At the center of a trading network running from Constantinople to Peking, Afghanistan was also influenced by the culture of India, China, and the Central Asian steppe. One of the most noteworthy influences was the world’s greatest international religion before Christianity and Islam — Buddhism. Afghanistan was once at the center of the Buddhist world, and many monastic rules still in use in India, China, and Japan originated there. Buddhism made such a mark on Afghanistan that the Taliban were clearly uncomfortable with any visible sign of it, and made efforts to destroy many of Buddhism’s greatest monuments.
Following the coming of Islam in the middle of the seventh century, Afghanistan was the heart land of several Iranian dynasties which challenged the authority of the Abbasid Caliphate in Baghdad. Each successive dynasty left its mark in art, architecture, and literature. Most notably, the Shahnameh, the Iranian national epic and perhaps the greatest work of medieval literature in any language, was written under the Ghaznavid dynasty centred on the city of Ghazni in south-eastern Afghanistan.
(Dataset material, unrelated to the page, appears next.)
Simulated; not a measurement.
{"formula": "MnPtGa", "space_group": "P6_3/mmc", "property": "relaxed structure and ground state", "method": {"name": "r²SCAN", "program": "ABINIT 10.8.3", "in_general": "The crystal is relaxed with density functional theory in ABINIT, a plane-wave PAW code, using r²SCAN, a meta-GGA functional, with spin. DFT starts from a learned potential's guess (PET-MAD or PET-OMat) where that lies near the starting structure, and from the starting structure too where the guess goes far. A few collinear magnetic orders are tried wherever a moment survives, and the relaxation keeps the starting symmetry unless such an order lowers it. All this is at 0 K, for perfectly ordered crystals, without zero-point energy, spin–orbit coupling, a Hubbard U or long-range dispersion forces. ABINIT's PAW files are the JTH set, which was made with PBE.", "caveats": ["In our tests r²SCAN made most magnetic metals' net moments too large, a few by over half. A weak moment can be several times too large, and even a large one may not be real."]}, "notes": ["In our tests r²SCAN made most magnetic metals' net moments too large, a few by over half. A weak moment can be several times too large, and even a large one may not be real."], "structure": {"cell": {"a": 4.328, "c": 5.588}, "sites": [["Mn", "2a", 0, 0, 0], ["Pt", "2c", "1/3", "2/3", 0.25], ["Ga", "2d", "1/3", "2/3", 0.75]], "relaxed_in": "r²SCAN", "starting_structure": "a measured one from the Crystallography Open Database", "before_relaxation": {"space_group": "P6_3/mmc", "cell": {"a": 4.328, "c": 5.576}, "sites": [["Mn", "2a", 0, 0, 0], ["Pt", "2c", "1/3", "2/3", 0.25], ["Ga", "2d", "1/3", "2/3", 0.75]]}}, "values": {"volume_Å3_per_atom": 15.11, "density_g_per_cm3": 11.71, "formation_energy_eV_per_atom": -0.661, "band_gap_eV": 0.0, "magnetic_order": "ferromagnetic", "net_spin_moment_μB_per_formula_unit": 4.06, "largest_atomic_spin_moment_μB": 4.04}, "measured": ["Measured at an unlisted temperature: a = 4.328 Å and c = 5.576 Å (Journal of the Less-Common Metals 99, 125, 1984; COD 1523336). The relaxed volume is 0.2% larger."], "notes_on_the_results": {"notes": ["Relaxed MnPtGa: space group P6_3/mmc, 6 atoms in the primitive cell, 15.11 Å³ per atom, 11.71 g/cm³", "Neighbours: Mn has 2 Mn at 2.79 Å, 6 Pt at 2.86 Å and 6 Ga at 2.86 Å. Pt has 5 Ga (3 at 2.50 and 2 at 2.79 Å) and 6 Mn at 2.86 Å. Ga has 5 Pt (3 at 2.50 and 2 at 2.79 Å) and 6 Mn at 2.86 Å. The shortest Pt–Pt distance is 3.75 Å and Ga–Ga 3.75 Å.", "Formation energy: −0.661 eV per atom, from antiferromagnetic δ-Mn (space group Im-3m, lower in r²SCAN than its usual form), fcc Pt (space group Fm-3m) and α-Ga (space group Cmce).", "Magnetism: ferromagnetic, with a net moment of 4.06 μB per formula unit (μ₀M = 1.043 T). The moments within atomic spheres, whose radii are about 0.4 of each atom's shortest bond and so grow with it, are Mn 4.04, Pt 0.12, Ga −0.07 μB.", "No state is clearly lower than this one, of those found from six collinear starts. On the structure relaxed from parallel spins, rougher runs with fewer k-points give the states these energies in meV per Mn, by the share of Mn–Mn pairs that are opposed: parallel, 0; half at 2.80 Å and none at 4.32 Å, +28; all at 2.80 Å and none at 4.32 Å, +36; none at 2.80 Å and 2/3 at 4.32 Å, +59. An order that turns over less often, as with two layers up and two down, or unevenly, as with one spin in four, lies closer to parallel spins, at +28 meV per Mn in the rougher runs, but isn't counted as the best other state. The list leaves out further states, from +93 up.", "Band gap (r²SCAN): none, so it is a metal. The density of states at the Fermi level, averaged over about 0.1 eV, is 0.31 per eV per atom. Its spin polarisation is 1%, in favour of the minority spin."]}, "run_times": {"this_calculation": ["ABINIT, r²SCAN single point, 10 runs (spin-polarised): from 4.1 min to 76 min (both of those: 6 atoms, 384 k-points, light settings) on 16 vCPUs, summing to 3.4 h.", "The learned potential PET-OMat, finite-difference Hessian to precondition DFT's relaxation, 4 runs: from 8 s (6 atoms) to 11 s (12 atoms) on 4 vCPUs (AMD EPYC), summing to 39 s.", "ABINIT, r²SCAN relaxation, 4 runs (spin-polarised): from 8.7 min (6 atoms, 567 k-points, 2 steps) to 35 min (12 atoms, 240 k-points, 3 steps) on 16 vCPUs, summing to 88 min.", "ABINIT, r²SCAN single point with band energies (6 atoms, 567 k-points, bands at 114 k-points, spin-polarised): 5.3 min on 16 vCPUs (AMD EPYC).", "Together these used 79 vCPU-hours."]}}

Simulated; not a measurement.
{"formula": "RbBS3", "space_group": "P2_1/c", "property": "point defect", "of": {"defect": "Se on S's site", "site": ["S", "4e", 0.4337, 0.6772, 0.6689]}, "method": {"name": "HSE06 supercell at one k-point, with the atoms held where r²SCAN left them after a search in PBEsol, and corrected for its size", "program": "VASP 6.6.1, with our DFT code for the band gap and the permittivities, and pydefect 0.10.1 for the correction"}, "notes": ["An electron that might trap itself beside it wasn't sought. Only the nearest neighbours are listed, so longer bonds may be left out.", "The remaining notes are on the crystal's structure and ground state.", "The gap in r²SCAN is typically 20 to 30% too narrow, by our tests."], "caution": "Some of these results are doubtful; see the notes after them.", "structure": {"cell": {"a": 7.128, "b": 11.925, "c": 5.83, "beta": 105.04}, "sites": [["Rb", "4e", 0.2412, 0.0802, 0.2976], ["B", "4e", 0.2084, 0.7317, 0.1839], ["S", "4e", 0.0557, 0.6962, 0.8731], ["S", "4e", 0.31, 0.5972, 0.348], ["S", "4e", 0.4337, 0.6772, 0.6689]], "relaxed_in": "r²SCAN", "starting_structure": "a measured one from the Crystallography Open Database"}, "values": {"host_band_gap_eV": 3.47, "stable_charges": null, "transition_levels": [{"charges": "0/-2", "above_valence_band_eV": null, "below_conduction_band_eV": null}]}, "ground_state": {"method": "r²SCAN", "program": "our DFT code", "energy_above_hull_meV_per_atom": 0, "magnetic_order": "none"}, "notes_on_the_results": {"notes": ["Charges from +2 to −2 were calculated, in a supercell of 60 atoms whose images lie 10.3 Å apart. There, at one mean-value k-point, away from Γ, VASP relaxed 19 defect structures with PBEsol, and then, with r²SCAN, the best at each charge that the defect held. A relaxation stops, often at its first step in the second functional, once it is predicted to gain under 4 meV more in the first or 8 meV in the second, and that gain is counted. One that runs out of steps may have up to 50 meV left. The size correction (after Kumagai and Oba) uses a static permittivity of 5.9 to 9.0 by axis. Of three sites it is on the one that is lowest at a charge of 0, by 0.07 and 0.19 eV in PBEsol. Its other charges were started only there, and on another site its levels may differ.", "VASP then ran HSE06 on four of the defect's structures and on the perfect cell, with the atoms held. Those are the states that were stable in r²SCAN or might become so, and the hybrid hasn't tested any other charge. The valence-band top is the perfect cell's highest level, moved by r²SCAN's step from its k-point to the true top, and the gap of 3.5 eV is HSE06's by our DFT code.", "The study in r²SCAN has these doubts. At a charge of −1, but for the move of the conduction-band bottom to HSE06's, electrons are bound hardly more deeply than in the perfect crystal, if at all, and may lie on the host. So that charge isn't counted. A hole traps itself beside it by 0.29 eV, and in the perfect crystal by 0.26 eV, so the defect hardly binds it, and the energy and levels at a charge of +1 aren't counted. Whether a charge more negative than 0 is stable isn't known, since that turns on an energy that this method can't give. The hybrid ran only on its structures, so a level beside a charge of +1 and −1 isn't settled here either.", "As the Fermi level rises through the gap, the defect's charge seems to go from 0 to −2. (0/−2) isn't settled, and came out 2.60 eV above the valence-band top and 0.87 eV below the conduction-band bottom. It takes more than one electron at once, but there the charge −1 lies 0.08 eV higher, so near that a negative U isn't shown. No positive state was found to be stable in the gap (though the crossing (+1/0) lies only 0.14 eV inside the valence band).", "Counting from the valence-band top, the study from r²SCAN's energies, in the same gap, has (+1/0) at 0.29 eV; (0/−1) at 2.49 eV; (−1/−2) at 2.52 eV. That study's energy at a charge of +1 isn't plain r²SCAN's, whose self-interaction tends to spread a carrier. The trapped hole's energy is taken from its orbital, as calculated in the same structure without that carrier. Not all of that study's levels are settled.", "At a charge of 0, it has 1 B at 2.12 Å and 1 S at 2.21 Å, where S had 1 B at 1.96 Å and 1 S at 2.08 Å. At a charge of −2, it has 1 B at 2.18 Å and 1 S at 2.44 Å, where S had 1 B at 1.96 Å and 1 S at 2.08 Å (of which 1 S is now 2.73 Å away), and lies 0.6 Å off the site, and one S atom has moved 1.0 Å away from the defect's site.", "HSE06 often makes so wide a gap too narrow, by a few tenths of an eV or, in the widest, by over 2 eV, so levels may lie further from one edge or both than is given, and one just inside the true gap may be missed."], "on_the_method": {"known_error": "This sort of defect wasn't checked systematically, but donors' levels deeper than 0.1 eV were 0.3 eV from measured ones on average, and anion vacancies' 0.5 eV."}}, "run_times": {"this_property": ["Our DFT code, r²SCAN single point (20 atoms, 24 k-points): 10 s on 4 vCPUs (Intel Xeon).", "Our DFT code, HSE06 single point with band energies (20 atoms, 24 k-points, bands at 4 k-points): 93 s on 32 vCPUs (AMD EPYC).", "Our DFT code, r²SCAN single point with band energies (20 atoms, 40 k-points, bands at 4 k-points): 23 s on 4 vCPUs (AMD EPYC).", "Our DFT code, r²SCAN DFPT Γ-point phonons, permittivity and Born charges with their ground state (20 atoms, 40 k-points, further k-points of its own for the field's response): 43 s on 16 vCPUs (AMD EPYC).", "pydefect, finite-size charge corrections, 39 runs: 2 to 5 s each on 4 vCPUs, summing to 2.0 min.", "Its runs, timed or not, include those on the perfect crystal, and the semilocal search for the defect's structures."]}}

And the ancient city of Balkh (near modern-day Mazar-i Sharif in the north) was the birthplace of Zoroaster, the mystic poet Rumi, and the greatest Muslim scientist Avicenna — amongst many other towering figures of mediaeval Islamic culture.
Working closely with the Afghan Ministry for Information and Culture, the University of Kabul, and the Archaeological Museum, we could establish capacity-building programs in Afghan culture and history. This could be an ideal role for Canada post-2014. Everything from promoting basic lectures in history at the local level to studies of artifacts, texts, and archaeological methods for university students would foster an identity reaching beyond the last three decades of conflict.
Our performance in Kandahar and our lack of imperial past mean that good will is already on our side. What better way could we find to increase it than by restoring pride and confidence to Afghanistan.